Some great conversations came up; the difference between a want and a need, how buying and trading are very similar, the concept of earning.... these are all parked on our board, waiting to be explored in more detail...

Here is one example of their evolution of thought:

Individual Definition: Money is Paper and metal that you can buy things with
Pair Definition: Money is paper and metal that is important to us and we need it for our lives
Group (4) Definition: Money is paper and metal that is important to buy and trade things that we need everyday
Class Definition: Money is obtained by working and then traded for objects that we need or want for our daily lives

Where do people get money?

This discussion was amazing.  I had an activity planned but they just kept asking questions, so we talked for close to 45 minutes.  It was very much me standing in the front, answering their questions as expert.  There wasn't much interaction from Ss-to-Ss, it was more Ss-teacher-Ss.  Still it was enlightening for me to find out what they know, and amazing for some of them as they learned a great deal about how money works. I'll give a rough outline below;

Ss: People get their money from the place where its made in the factory
T: Where does it go next?
Ss: To the bank.
T: And then how do I get it out?
Ss: Use your card.
T: So, I can go to the bank and take out as much money as I want?
Ss:  No, you can only take out your money.
T: Where do I get my money?
Ss: From working.
T: Where do I work?
Ss: Here at the school.
T: So, who gives me my money?
Ss: Mr. S (the schools headmaster)
T: Would anybody like to challenge that?
Ss: Mr. S owns the school.  He is in charge.
T: He is in charge of the school, yes.  However, he does not own it.
Ss: Who owns it?
T: Does anybody know who owns this school?
Ss: (nobody knew the name of the company, but a couple knew that it was owned by a company)
T: The school is owned by a company called N.  They give me my money.  What do I do for them?
Ss: You work.
T: What does work mean?

We did a collective definition activity, where I asked them to define the word Job, or Work.  At this point, I kind of stepped back and let them take over, writing their ideas on the board, occasionally challenging something, or asking the shyer students to speak up.  Eventually, we ended with this definition.

Ss: Mr D, where does N get the money?
T: What an excellent question?  Can anybody help?
Ss: Our parents.
Ss: Why?  (some kids were shocked at this)
Ss: Because our parents pay for this school.
Ss: Really?  Is that true?
T: Yes, it is.
Ss: So N uses the money from our parents to pay you?
T:  Yes.  What else do you think they do with that money?
Ss: Buy iPads?  Computers?  
Ss:  The buses!
Ss: And tables and chairs.
T: Yes, they have to buy all this stuff.
Ss: So, why can't my parents give the money directly to you instead?
T: Another excellent question!  Why not?  Where would we have class?
Ss: Here.
T: This is not my room.  This room is owned by N.
Ss: At your apartment.
T:  Hahahahaha.  No.  Would you like that, to have no school and just me as a teacher?
Ss:  No, there would be no recess, no assemblies, no other friends.  

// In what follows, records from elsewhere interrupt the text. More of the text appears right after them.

DFT results

trigonal Pb₂Bi₂S₅ (space group P3̄m1), P3̄m1 ordering, 0% unlike pairs by PET-OMAD-S (machine-learned potential) (remark: doubtful: it includes the strain energy of another functional's geometry) → energy relative to the P-3m1 order with 29% unlike pairs 131.6 meV/atom
trigonal Ge₂Sb₂Se₅ (space group P3m1) by MACE-MPA-0 (machine-learned potential) (remark: doubtful: it includes the strain energy of another functional's geometry) → energy relative to the P-3m1 order with 29% unlike pairs 34.33 meV/atom
trigonal Ge₂Bi₂S₅ (space group P3m1), P3m1 ordering, 21% unlike pairs by LAK (remark: doubtful: it includes the strain energy of another functional's geometry) → energy relative to the P-3m1 order with 29% unlike pairs 71.95 meV/atom
Sn2In2Te5 (space group P3m1), P3m1 order with 21% unlike pairs by rMS-RPBEl (remark: doubtful: it includes the strain energy of another functional's geometry) → energy relative to the P-3m1 order with 29% unlike pairs 0.832 meV/atom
Q: What does DFT (r2SCAN) give for the (11-20) surface of ScPtSn [P63mc] (9.0 Å film)?
A: The surface energy is 1.43 J/m2.

Q: What does hybrid DFT (HSE06) give for Cd₅S₃SeTe (100) [#44] (8.5 Å film)?
A: The surface energy is 0.31 J/m2.

Task: estimate the hybrid DFT (HSE06) result for Fe₄Co₃PtNi₂ (010) [#38] (3.6 Å film) (remark: doubtful: it includes the strain energy of another functional's geometry).
Answer: surface energy 1.91 J/m2

Task: estimate the BLYP result for Au₂SnBi (112̄0) [#187] (8.9 Å film) (remark: doubtful: it includes the strain energy of another functional's geometry).
Answer: surface energy 0.24 J/m2

Q: What does DFT (r2SCAN) give for the (10-10) surface of PtAg5 [P-62m] (4.3 Å film)?
A: The surface energy is 1.08 J/m2.

Task: estimate the hybrid DFT (HSE06) result for Sr₂In₂O₅ (100) [#12] (19.2 Å film).
Answer: surface energy 0.57 J/m2

Q: What does SevenNet-0 (machine-learned potential) give for K₂Pd₃Se₄ (110) [#69] (10.9 Å film)?
A: The surface energy is 0.42 J/m2.

Task: estimate the MS0 result for the (100) surface of MgSe2 [C2/m] (9.2 Å film) (remark: doubtful).
Answer: surface energy 0.26 J/m2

Simulation summary

InGaZnO₄ quenched into the amorphous state at 3 K ps⁻¹, O atom (bonded to 2 In and 2 Zn at 1.90 to 2.21 Å), sample 7, generated by quenching, no defect introduced / HSE06 on r2SCAN geometries (remark: such values missed their lab check; a learned potential made the glass) / ¹⁷O quadrupole coupling constant (C_Q): -2.87 MHz
amorphous SiO₂ dried to 1.4 free OH per nm², with strained Si atoms exposed, tricarbonyl(trimethylenemethane)ruthenium adsorbed, 1.45 nm² supercell / ωB97M-V//r2SCAN+rVV10 (remark: not checked against measurements; one patch of a glass that a learned potential made; the slab has a lower form) / molecular ΔE_ads (negative for binding): -0.75 eV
chalcopyrite CuInSe2, -0.75% biaxial strain in the (001) plane
functional: PBEsol
strain component in the direction normal to (001): 0.998 %

InScAlN3 (space group P3m1)
functional: PBEsol
electron effective mass: 0.25 m₀

PtNiSi (space group #216), at 5 GPa
functional: MACE-MPA-0 (machine-learned potential)
atomic volume: 14.4 Å³/atom

CsZnAs3O6 (space group #146)
functional: MACE-MPA-0 (machine-learned potential)
atomic volume: 21.0 Å³/atom

ScGe2SbTe5 (space group #156), -2.4% biaxial strain in the (0001) plane
functional: rev-vdW-DF2
remark: doubtful: the gap is so narrow that the bands may be inverted
electron effective mass: 0.55 m₀

Sr3AsSb (space group #221), at 0.5 GPa
functional: revTPSS
theoretical minimum direct band gap: 0.363 eV

InBTeF4 (space group #216)
functional: PET-MAD-S 1.6 (machine-learned potential)
remark: without LO-TO splitting
maximum zone-center phonon frequency (no LO-TO splitting): 1047 cm^-1

CdSnSe2 (space group #99)
functional: rev-vdW-DF2
atomic volume: 27.2 Å³/atom

La4CuInO8 (space group #12)
functional: LDA (VWN)
remark: doubtful: the gap is so narrow that the bands may be crossed or inverted
theoretical band gap: 0.14 eV

Hf3ZrO8 (space group Amm2)
functional: PBE
cell parameter a: 3.608 angstrom
cell parameter along the b axis: 7.213 angstrom
c-axis lattice parameter: 10.50 angstrom
density: 9.171 g cm⁻³
⟨d_NN⟩: 2.074 angstrom
shortest O–neighbor distance in the first coordination shell: 2.071 angstrom

BaPO3 (space group #14), +3% uniaxial strain along [100]
functional: PBE
m_h* (harmonic average over directions): 3.485 m₀
energy difference ΔE with respect to the unstrained lattice: 1.872 meV atom⁻¹
longitudinal stress in uniaxial tension (+) or compression (−): 1.232 GPa

NbMo (space group #65)
functional: r2SCAN
electronic density of states near the Fermi level (within about 0.2 eV): 0.607 states/eV per atom
mean carrier speed at the Fermi energy: 7.802 10⁵ m/s
ΔE (vs. P2/m phase): -13.82 meV atom⁻¹

Ti2VTa2C5 (space group #166), +0.75% biaxial strain in the (0001) plane
functional: PBEsol
atomic volume: 10.2 Å³/atom

ordered Sn0.5Ge0.5 (space group #166), -4.5% biaxial strain in the (11-20) plane
functional: r2SCAN
c-axis lattice parameter: 20.52 angstrom
density: 5.755 g cm⁻³
⟨d_NN⟩: 2.552 angstrom
shortest Ge–neighbor distance in the first coordination shell: 2.518 angstrom
longest Ge–X distance (X = first-shell neighbor): 2.592 angstrom
strain component in the direction normal to (11-20): 3.854 %

LiMg2Mn3O8 (space group #160)
functional: PBEsol
atomic volume: 9.8 Å³/atom

Ga3P2As (space group #119)
functional: PBEsol
θ_D from elastic constants: 394.6 K

zinc-blende HfC, +2.4% uniaxial strain along [111], other dimensions held
functional: PBEsol
theoretical minimum direct band gap: 0.216 eV

alpha-quartz-type BPO4
functional: MACE-MPA-0 (machine-learned potential)
atomic volume: 10.0 Å³/atom
lab value: volume 9.48 Å³/atom (diffraction)

ordered Rb0.4K0.6Cl (space group #12), +2.4% biaxial strain in the (010) plane
functional: WC
electron effective mass: 0.39 m₀

ordered InAs0.5Sb0.5 (space group #156), +3% biaxial strain in the (0001) plane, other dimensions held
functional: SevenNet-l3i5 (machine-learned potential)
lowest optical-branch frequency at the BZ center (negative for an imaginary mode): 41.45 cm^-1

ordered LiInS0.5Se1.5 (space group #5)
functional: MACE-MPA-0 (machine-learned potential)
lowest optical-branch frequency at the BZ center (negative for an imaginary mode): 65.55 cm^-1

ordered CdS0.25Se0.5Te0.25 (space group #8)
functional: Stillinger-Weber (force field)
lowest optical-branch frequency at the BZ center (negative for an imaginary mode): 67.22 cm^-1

HfO2 (space group #29), +1% biaxial strain in the (001) plane
functional: PBE
electron effective mass: 1.92 m₀

Sn3PbS2Se2, nanosheet, +1.5% biaxial strain in its plane
functional: optB88-vdW
remark: doubtful
electron affinity (EA): 3.38 eV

Lunch time disrupted us, but I took the main points of our discussion and logged them on our wonder-wall, to return to later.  They basically encapsulated the entire purpose of the unit in a single 45 minute discussion!

When we returned, we did the activity that I had originally planned.  Money comes from jobs.  What types of jobs are out there?

- we brainstormed a massive list of jobs on the boards, trying to cut the redundant ones out
- we transferred those jobs to cue cards, and sorted them into categories that made sense for us
- we made a list of all our categories, and combined and refined it

Brainstorm of Jobs
Sorting the Jobs into Categories
Final list of categories

We will use this list to start building our own economy.